The Effect of Fee Arrangements on the Primary Beneficiary Determination

An entity is considered the primary beneficiary of a VIE if it has both (1) the power to direct the activities of the VIE that most significantly affect performance and (2) the obligation to absorb losses of and the right to receive benefits from a VIE that could potentially be significant to the VIE.

In an attempt to reduce the frequency with which investment management firms are required to consolidate the limited partnerships they manage, ASU 2015-02 excludes from the analysis of (2) above fees that are both customary and commensurate with the level of effort required for the services provided.  In other words, compensation arrangements such as management fees and carried interests/incentive allocations will no longer be considered variable interests if they include only customary terms and are at market rates.  Accordingly, under ASU 2015-02, the primary beneficiary determination will focus almost entirely on the extent to which the general partner and related parties hold equity investments in the partnership being analyzed for consolidation.   

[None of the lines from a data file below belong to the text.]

Estimates, from a fitted model

ML-estimated band gap [eV]:
Ag₂Te₄SiZn | 1.6
NiS₁.₃O₀.₇ (Pa3̄) | 0.9
AlO₀.₀₅N₀.₉₅ (P6₃mc) | 6.0
BaLiP₀.₉₆Sb₀.₀₄ | 1.5
TeI6Mo3S7 (P21/c) | 1.3
Ca₃Fe₀.₉₄Al₀.₀₆O₅ | 1.5
Ba1.81Zn0.19AsF (R-3m) | 1.3
Cs₃Li₂Sb₅Te₁₀ | 0.39
EuK₂SnSe₄ | 1.9
Al₀.₄₉Ga₀.₅₁P | 2.4
Ga₀.₈₄Sb₁.₁₆Se₀.₁₅ | 0.61
Sr₃Ce₈Ho₃Cu₃Te₂₃ | 0.67
Li₂Zn₀.₀₂Cd₀.₉₈SnS₄ | 2.9
La₀.₂₅Fe₁.₇₅S₃ (C2/m) | 0.30
K₂HgSnTe₄ | 1.1
SmSe₀.₂Te₀.₈ | 0.46
Mg₂.₉₉Zn₀.₀₁As₂ | 1.9
Cd₃Te₁.₇Se₀.₃MoO₁₀ | 3.8
PtSeS (Pbca) | 0.79
Ba0.08Cd0.92S (P63mc) | 2.5
Na₀.₅GePb₁.₆₉Hg₀.₀₆S₄ | 2.1
Sn₀.₀₆W₀.₉₄Se₂ (P6₃/mmc) | 1.5
Ba₀.₀₅Mg₀.₉₅Nb₂S₄ (Pnnm) | 1.1
La₃Ta₂N₄CS₂ | 1.0
Zr₀.₃₁Ta₁.₆₉N₃.₀₃O₀.₁₂ | 1.6
Tl3ZnCl5 | 4.0
Eu0.9Ca0.1O (Fm-3m) | 1.2
K₄PtF₈ | 3.3
Ti0.72Mn0.28O | 0.36
RbIn₅Te₆ | 1.0
LuBS₃ | 2.9
Ba0.95Sr0.05Br2O6 | 5.4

{"compound": "monolayer MoSSe (S side down) in contact with Au (111)", "method": "ML-r2SCAN+rVV10 with HSE06 band edges", "remark": "this method failed a lab check", "Schottky barrier height for electrons [eV]": 0.44}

ML estimates for materials that may not exist (not simulated directly):

We ran an ML model of the study of a defect (r2SCAN, against HSE06's band edges) on a Sb dopant on a Sn site (Sb$_{Sn}$) in BeSnAsP (Cc) (remark: further charges may be stable) and found that its formation energy of the defect with the Fermi level at mid-gap, under growth conditions that favour it is 1.09 eV.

Estimates, from a fitted model

# ML-estimated bandgap [eV]; ML-estimated Young's modulus E [GPa]; ML-estimated coefficient of thermal expansion [10⁻⁶/K]; ML-estimated highest phonon frequency [cm⁻¹]; ML-estimated thermal conductivity [W/(m K)]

The Effect of Related Parties on the Primary Beneficiary Determination

Under the new guidance, an investment management firm considers its own direct interest(s) together with any indirect exposure through related parties on a proportionate basis when evaluating whether it is required to consolidate a limited partnership or similar entity.  This is a significant change from current practice, in which a reporting entity must evaluate indirect exposure through related parties as if those interests are its own (i.e., not on a proportionate basis).

ASU 2015-02 retains the existing related party analysis if the reporting entity and its related party are under common control, in which case the reporting entity must consider the interests of the related party under common control as its own (i.e., not on a proportionate basis) when analyzing whether it is required to consolidate a limited partnership or similar entity.  For purposes of this analysis, common control refers to subsidiaries controlled (directly or indirectly) by a common parent, or a subsidiary and its parent.


ASU 2015-02 is effective for public business entities for fiscal years, and for interim periods within those fiscal years, beginning after December 15, 2015.  For all other entities, it is effective for fiscal years beginning after December 15, 2016.  Early adoption is permitted.  Importantly, upon adoption of ASU 2015-02, a reporting entity is required to reevaluate all previous consolidation decisions under the revised consolidation model.  An entity may apply the amendments in ASU 2015-02 using a modified retrospective approach by recording a cumulative-effect adjustment to equity as of the beginning of the fiscal year of adoption or may apply the amendments retrospectively.